- _Text under study_
Monday, 21 March 2011

Take five... or maybe six

As if stringing words together into sentences and gathering sentences into paragraphs wasn’t difficult enough, I now have to learn to count. The English Baccalaureate consists of six subjects, not five, unless you count ‘science’ as one subject in which two passes are required, which is confusing. I blame a post on the BBC website which stated ‘five’ but counted two as one, not helped by (possibly inaccurate) reports from last year which suggest that from the time it was first mooted the science part of this new benchmark has been beefed up. Never copy other people’s homework.

Thursday, 17 March 2011

Take five

book pile
I am both exasperated and amused by the reaction to the introduction of the English Baccalaureate. The response has been much the same as when school ‘league tables’ were introduced, with an additional complaint thrown in for good measure. The familiar concern is along the lines of different populations and diverse backgrounds making any such measurement ‘unfair’, or that some children are better suited to vocational study. I have some, but not much, sympathy for this view; because whilst the make-up of the school provides context for the answer, it is irrelevant to whether the question should be asked.

- _Aim of the task_
Say yes or no to whether each statement agrees with the text on the English Baccalaureate above, and quote the deciding words: (a) a post on the BBC website gave the number of subjects as six; (b) the writer is amused as well as exasperated by the reaction to the English Baccalaureate; (c) the response has been very different from the response to school league tables.

- _Material provided_
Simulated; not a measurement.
{"formula": "NiFe2O4", "space_group": "Imma", "property": "Bader charges", "method": {"name": "r²SCAN+U (U = 2.4 eV on Ni and 2.5 eV on Fe), with Bader's analysis of the density", "program": "our DFT code", "known_error": "In our tests on over 100 crystals, our DFT code's and VASP's mean charges of an element differed by 0.01 e in the median, and by about 0.3 e at most, in perchlorates, where our DFT code's match a calculation with all the electrons."}, "notes": ["Sites are numbered by element in the order of the structure's list, and are given only where an element's atoms differ by 0.05 e or more.", "A Bader charge is not an oxidation state: in a salt it's usually smaller, and in an alloy it also counts how the atoms share the space.", "Our own script averages the atoms' charges, and gives any maximum of the density on a bond between two like atoms of a non-metal or metalloid to those atoms.", "The remaining notes are on the crystal's structure and ground state.", "In our tests on oxides, the gap in r²SCAN with a U missed measured ones by 0.5 eV on average, and was about as often too wide as too narrow.", "r²SCAN+U can choose the wrong magnetic order, or give one to a crystal that really has none."], "values": {"mean_charges_e": {"Ni": 1.32, "Fe": 1.87, "O": -1.27}, "charges_of_unlike_sites_e": {"Fe1": 1.92, "Fe2": 1.82}, "mean_basin_volumes_Å3": {"Ni": 8.4, "Fe": 8.4, "O": 11.9}}, "structure": {"cell": {"a": 5.931, "b": 5.904, "c": 8.333}, "sites": [["Ni", "4a", 0, 0, 0], ["Fe", "4c", 0.25, 0.25, 0.25], ["Fe", "4e", 0, 0.25, 0.6211], ["O", "8h", 0, 0.0145, 0.2481], ["O", "8i", 0.2411, 0.25, 0.0095]], "relaxed_in": "r²SCAN+U (U = 2.4 eV on Ni and 2.5 eV on Fe)", "starting_structure": "a calculated one from the Materials Project"}, "ground_state": {"method": "r²SCAN+U", "program": "our DFT code", "energy_above_hull_meV_per_atom": 0, "magnetic_order": "ferrimagnetic"}, "run_times": {"this_property": ["Our DFT code, r²SCAN+U single point with Bader charges (14 atoms, 300 k-points, spin-polarised): 25 s on 16 vCPUs (AMD EPYC)."]}}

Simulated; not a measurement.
{"formula": "Ca4MgZn5", "space_group": "P4/mmm", "property": "optical response and colour of a metal", "method": {"name": "r²SCAN", "program": "dft", "known_error": "In our tests on 21 metals, its reflectance near 633 nm missed the measured one by 4 percentage points in the median, but by 19 to 28 in copper, TiN and AuAl₂, and in an earlier test by 38 in VN."}, "notes": ["The spectrum is that of independent particles, without local fields or spin–orbit coupling. The free electrons' damping isn't calculated, but taken as 0.1 eV. The transitions between bands are smeared by 0.1 eV, and their lifetimes, which would smooth peaks and dips, are left out.", "A reflectance is a flat surface's at normal incidence, and the colour is that of its mirror reflection in daylight. They and ε are means over polarisations. The film is free-standing and has that mean ε, and the sunlight is AM1.5G. The sphere is far smaller than the wavelength, and a value for a range is a mean over photon energy. The dip is the lowest clear local minimum from 390 to 750 nm, and its place is only rough.", "The lowest plasmon is taken as the first energy at which ε₁ rises through zero with an ε₂ under 2, or under 5 if that zero is sharp. The strongest peak of energy loss can lie far higher. Over 8 eV ε₁ often grazes zero, so the plasmon can be many eV wide, and another zero could have counted. Its energy hasn't been tested against measurement."], "structure": {"cell": {"a": 3.574, "c": 17.96}, "sites": [["Ca", "2g", 0, 0, 0.1891], ["Ca", "2g", 0, 0, 0.396], ["Mg", "1a", 0, 0, 0], ["Zn", "1d", 0.5, 0.5, 0.5], ["Zn", "2h", 0.5, 0.5, 0.0788], ["Zn", "2h", 0.5, 0.5, 0.2925]], "relaxed_in": "r²SCAN", "starting_structure": "a calculated one from the Alexandria database"}, "values": {"unscreened_plasma_energy_of_free_electrons_eV": 5.93, "least_unscreened_plasma_energy_over_polarisations_eV": 5.75, "polarisation_of_plasmon_and_onset": "none, as they are those of the mean ε", "lowest_plasmon_eV": 11.46, "interband_onset_eV": null, "reflectance_percent": {"450 nm": 63, "550 nm": 58, "633 nm": 62, "650 nm": 65}, "permittivity_at_633_nm": {"ε1": -7.1, "ε2": 8.9}, "dip_in_reflectance": {"wavelength_nm": 570, "reflectance_percent": 57}, "interband_ε2": {"0.5 eV": 63, "0.75 eV": 26, "1 eV": 12, "1.25 eV": 8.4, "1.5 eV": 7.1, "2 eV": 8.8, "3 eV": 5.8, "5 eV": 4.5}, "plasmonic_quality_−ε1/ε2_at_633_nm": 0.8, "colour_CIELAB": {"L*": 81, "a*": 2, "b*": -3, "C*": 4}, "sunlight_absorbed_by_an_opaque_piece_percent": 26, "daylight_through_a_10_nm_film_percent": 37, "width_of_hyperbolic_range_eV": 0.0, "absorption_of_a_small_sphere_in_water_um2_per_um3": {"400 to 700 nm": 27, "700 to 1350 nm": 4.3}, "mean_interband_ε2_from_800_to_2500_nm": 19}, "ground_state": {"method": "r²SCAN", "program": "dft", "energy_above_hull_meV_per_atom": 71, "magnetic_order": "none"}, "notes_on_the_results": {"notes": ["The free electrons' plasma energy is 5.93 eV (6.0 across c and 5.8 along c). With the transitions between bands, the lowest plasmon lies at 11.46 eV, where the mean ε₁ rises through zero and ε₂, with the free electrons' part, is 0.32.", "Up to 8 eV, the mean ε₂ of the transitions between bands has a local peak of 11 at 2.3 eV. It is already over 1 at 0.3 eV, the lowest energy that is looked at, so no onset is given. A clear window, in which it stays under 1 just above the plasmon, is looked for only where the plasmon lies under 5 eV.", "At 633 nm, depending on the polarisation, it reflects 64% across c and 58% along c, a contrast of 6 points.", "The absorption of a small sphere of it in water has no strong, clear peak between 0.5 and 5 eV, but rises to 118 μm² per μm³ by 5 eV. The sphere's plasmon needs ε₁ near −3.5 and a small ε₂."]}, "run_times": {"this_property": ["r²SCAN single point with independent-particle optics (10 atoms, 288 k-points, 144 bands, k·p interpolation between the k-points): 61 s on 4 vCPUs (AMD EPYC)."]}}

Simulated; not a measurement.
{"formula": "Y4O", "space_group": "Pm-3m", "property": "plasma frequency and Fermi velocity", "method": {"name": "r²SCAN", "program": "The DFT code and BoltzTraP2 26.3.1", "known_error": "In our tests on 28 metals, its plasma frequencies missed the measured ones by 13% in the median and were mostly too high, most of all in the magnets Fe and FeSn, at 1.7 and 2.6 times the measured."}, "notes": ["BoltzTraP2 interpolated the bands from 90 irreducible k-points. The sums over the Fermi surface are at 300 K, without spin–orbit coupling, averaged over magnetic domains. The plasma frequency is Drude's, unscreened. All electrons are taken to have one mean free path λ, which isn't calculated. Correlations that make electrons heavier are left out.", "These are the figures of the magnetic order that is given, and can change much with that order.", "The remaining notes are on the crystal's structure and ground state.", "r²SCAN can give a metal moments that are too large, or that the real one lacks, and can choose the wrong order."], "caution": "The crystal's structure or ground state is in some doubt; see the notes after the results.", "structure": {"cell": {"a": 5.001}, "sites": [["Y", "1a", 0, 0, 0], ["Y", "3c", 0, 0.5, 0.5], ["O", "1b", 0.5, 0.5, 0.5]], "relaxed_in": "r²SCAN", "starting_structure": "a calculated one from the Alexandria database"}, "values": {"plasma_frequency_eV": 2.25, "rms_fermi_velocity_1e5_m_per_s": 2.49, "resistivity_times_mean_free_path_1e-16_ohm_m2": 26.0}, "ground_state": {"method": "r²SCAN", "program": "dft", "energy_above_hull_meV_per_atom": 146, "magnetic_order": "antiferromagnetic"}, "notes_on_the_results": {"notes": ["On their own k-mesh, these sums have 0.78 states per eV and atom at the Fermi level.", "The remaining notes are on the crystal's structure and ground state.", "In its magnetic order, a distortion strains the crystal by up to 2.6%, which is averaged out in the structure that is given."]}, "run_times": {"this_property": ["r²SCAN single point with band energies, 3 runs (10 atoms, 384 k-points, spin-polarised): from 26 s (bands at 40 k-points) to 36 s (bands at 320 k-points) on 16 vCPUs (AMD EPYC), summing to 88 s.", "BoltzTraP2, band interpolation and Boltzmann transport, 2 runs (10 atoms, 14 bands): 3 s (90 irreducible k-points) and 4 s (40 irreducible k-points) on 4 vCPUs (AMD EPYC).", "Together these used 24 vCPU-minutes."]}}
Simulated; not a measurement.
{"formula": "Pd6Si5", "space_group": "P2_1/m", "property": "vacancy", "of": {"defect": "Si vacancy", "site": ["Si", "2e", 0.0569, 0.25, 0.4373], "charge": 0}, "method": {"name": "r²SCAN supercell, relaxed in a fixed cell", "program": "dft", "known_error": "In 25 pure metals the vacancy's energy was 0.3 eV from the measured one on average and up to 1.1 eV off; no alloy or metallic compound was checked, and of magnetic compounds only two oxides, whose O vacancies were 0.3 and 0.9 eV too high."}, "notes": ["It is in a supercell of 88 atoms that repeats every 9.2 Å.", "An element's sites are numbered in the order in which the structure lists them."], "caution": "Some of these results are doubtful; see the notes after them.", "values": {"formation_energy_with_its_atom_put_in_its_element_eV": 0.84, "the_same_with_no_atom_moved_eV": 1.34, "element_as": "Si (space group Fd-3m)", "change_of_net_moment_muB": 0.0}, "structure": {"cell": {"a": 6.273, "b": 3.379, "c": 15.561, "beta": 93.54}, "sites": [["Pd", "2e", 0.0157, 0.25, 0.0726], ["Pd", "2e", 0.3549, 0.25, 0.948], ["Pd", "2e", 0.5117, 0.25, 0.7802], ["Pd", "2e", 0.6909, 0.25, 0.4967], ["Pd", "2e", 0.7839, 0.25, 0.3211], ["Pd", "2e", 0.8384, 0.25, 0.6708], ["Si", "2e", 0.0569, 0.25, 0.4373], ["Si", "2e", 0.1747, 0.25, 0.2169], ["Si", "2e", 0.4497, 0.25, 0.62], ["Si", "2e", 0.7221, 0.25, 0.9275], ["Si", "2e", 0.735, 0.25, 0.1662]], "relaxed_in": "r²SCAN", "starting_structure": "a guess, made by putting other elements into another crystal's structure, and relaxing or resizing it with learned potentials"}, "ground_state": {"method": "r²SCAN", "program": "dft", "energy_above_hull_meV_per_atom": 26, "magnetic_order": "none"}, "notes_on_the_results": {"notes": ["Of the sites that DFT relaxed, the cheapest is Si1.", "Relaxing moves the nearest atoms: 6 Pd by between 0.06 Å inwards and 0.14 Å outwards; 2 Si by 0.17 Å inwards.", "The vacancy is set against the supercell relaxed without it, which lies 0.03 eV under the undistorted crystal. A learned potential (PET-OMat) gave DFT its first guesses, and found no other low minimum by pushing the atoms around this vacancy. Also relaxed: Si2 from a pushed guess, 0.19 eV higher (its largest move is Pd's 1.98 Å and its shortest new contact is Si–Si at 2.77 Å); Si2 from its first guess, 0.35 eV higher (its largest move is Si's 0.17 Å); Si5 from a pushed guess, 0.51 eV higher (its largest move is Si's 0.33 Å); Si5 from its first guess, 0.56 eV higher; Si4, 0.70 eV higher. That comparison is only on the relaxation's coarser k-points. A further site was relaxed only with that potential, which can't rule out Si3.", "The crystal lies above a mixture that has elemental Si, so Si's chemical potential in it may be above the element's, which would raise the energy by as much."]}, "run_times": {"this_property": ["The learned potential PET-OMat, relaxations of a supercell with a vacancy (87 atoms, 5 defect positions): 2.0 min on 16 vCPUs (AMD EPYC).", "r²SCAN relaxation in a fixed cell, 7 runs (16 k-points): from 57 s to 99 s (both of those: 87 atoms, 5 steps) on 16 vCPUs (AMD EPYC), summing to 9.3 min.", "r²SCAN single point, 19 runs: from 32 s (22 atoms, 480 k-points) to 4.8 min (87 atoms, 120 k-points) on 16 vCPUs (AMD EPYC), summing to 34 min.", "r²SCAN single point (22 atoms, 64 k-points): 22 s on 4 vCPUs (AMD EPYC).", "Together these used 12 vCPU-hours.", "Its runs, timed or not, include those on the perfect crystal, but not any shared ones behind its element's energy."]}}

- _Answer below_
(a) No: "a post on the BBC website which stated ‘five’ but counted two as one".
(b) Yes: "I am both exasperated and amused by the reaction to the introduction of the English Baccalaureate".
(c) No: "The response has been much the same as when school ‘league tables’ were introduced".